Winters was characterized as a "small and intimate bar" that "felt like home to its steady clientele." However, even its fans conceded that it was "not particularly well kept," which was typical of gay and lesbian bars of the period. Here's how a woman named Arden described it:

It had a long narrow bar with a room on the side with booths, and then in the back was another room with a big table and couch. There was a bathroom off of it, and in the back was a kitchen. What a terrible kitchen, with rats running around up on the stove. Things can't be as bad as that today. They have to be more glamorous, though you still do see some dirty johns.

Winters also had rooms upstairs where "gay girls and show girls" could spend the night.

Some narrators felt that Winters was a bit cliquish, because a lot of the crowd had been together since the days when Galante's had still been open. (Galante's was a Prohibition-era mixed gay speakeasy behind City Hall on Wilkeson Street. It closed in the 1930s.) The clientele was regarded as somewhat older with a lot of married women. They had a reputation for being somewhat "far out" for the time with their "lively  parties" and experimental attitudes about sex.

As Kennedy and Davis conclude,

Winters was the closest thing to women-defined space that could be imagined for a public bar in the 1940s. Sometimes a few of the Black "racketeers" would come in, but they got along quite well with the lesbians. Leslie even recalls a friend leaving her fem in their care for a few hours. It wasn't that gay men weren't allowed or weren't wanted, they just did not come in any numbers. "They didn't like it too well. They wanted to cruise and Winters was predominantly women" (Arden). Thus in the 1940s lesbians and gay men, consciously or unconsciously, created some separate space from one another. This is curious, particularly given narrators' unanimous and emphatic statements that in the past, unlike today, gay men and lesbians always mixed easily. The difference they perceive might be that in the past there was no ideological commitment to separatism, and no overt hostility between the two groups. The separation might have been due as much to economic factors  as social preference. Perhaps Winters was not a large enough or high-class enough bar for men to want to frequent.
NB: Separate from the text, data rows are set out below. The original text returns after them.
Relaxed structures: BAs

Films of BAs with (110) faces were cut to different thicknesses. Each has the bulk's composition, and bare surfaces. The in-plane lattice was held at the bulk's, and all atoms relaxed.

The (110) surface of BAs (F-43m), 5.1 Å film, relaxed in PBE (VASP):
6
Lattice="4.8165 0 0 0 3.4058 0 0 0 16.4057" pbc="T T F"
As 3.594 0 6.301
B 2.593 1.703 6.871
B 4.641 0 8.203
As 1.046 1.703 8.203
B 2.593 1.703 9.535
As 3.594 0 10.105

Perhaps the owners discouraged men, given that at this point in history they were viewed as more troublesome; more likely to get into fights or to attract the attention of the law.

It is important to clarify that although Winters was primarily a woman's bar, it was not refined or discreet. Arden remembers, "There were quite a few rough butchy girls. . . they were older than me. . . . They swaggered around. They used foul language." Leslie confirms this, remembering how she used to be uncomfortable when many of the butches at Winters would make passes at her young girlfriend.
 Main Street - Buffalo, New York (1940s)

And yet Leslie could only recall two physical altercations involving the women.

One was in the middle of Michigan Avenue. It began at Winters. [My friend] was young and used to be bothered at Winters. Normally she wouldn't go there because women wouldn't leave her alone. She used to ask me to go to the bathroom with her because people would pester her. This night [Denny] yanked her up on the floor, and I took [her] home and told [Denny] I would come [back]. When I came back they [Denny and her sidekick, Jamie] followed me out, they thought it would be two on one, I suppose. And there we fought on Michigan Avenue. Soon some gay guys came by and they took us off two by two, two took me and two took Jamie. We got into their cars. It was a good thing because we would have run into trouble. Pretty soon we could hear the sirens coming, the police.

Today it appears that this section of William Street is nothing but a huge parking area for trucks. In fact, much of the old neighborhood has been torn down and destroyed, with nothing but empty lots and a few light industrial structures to take its place.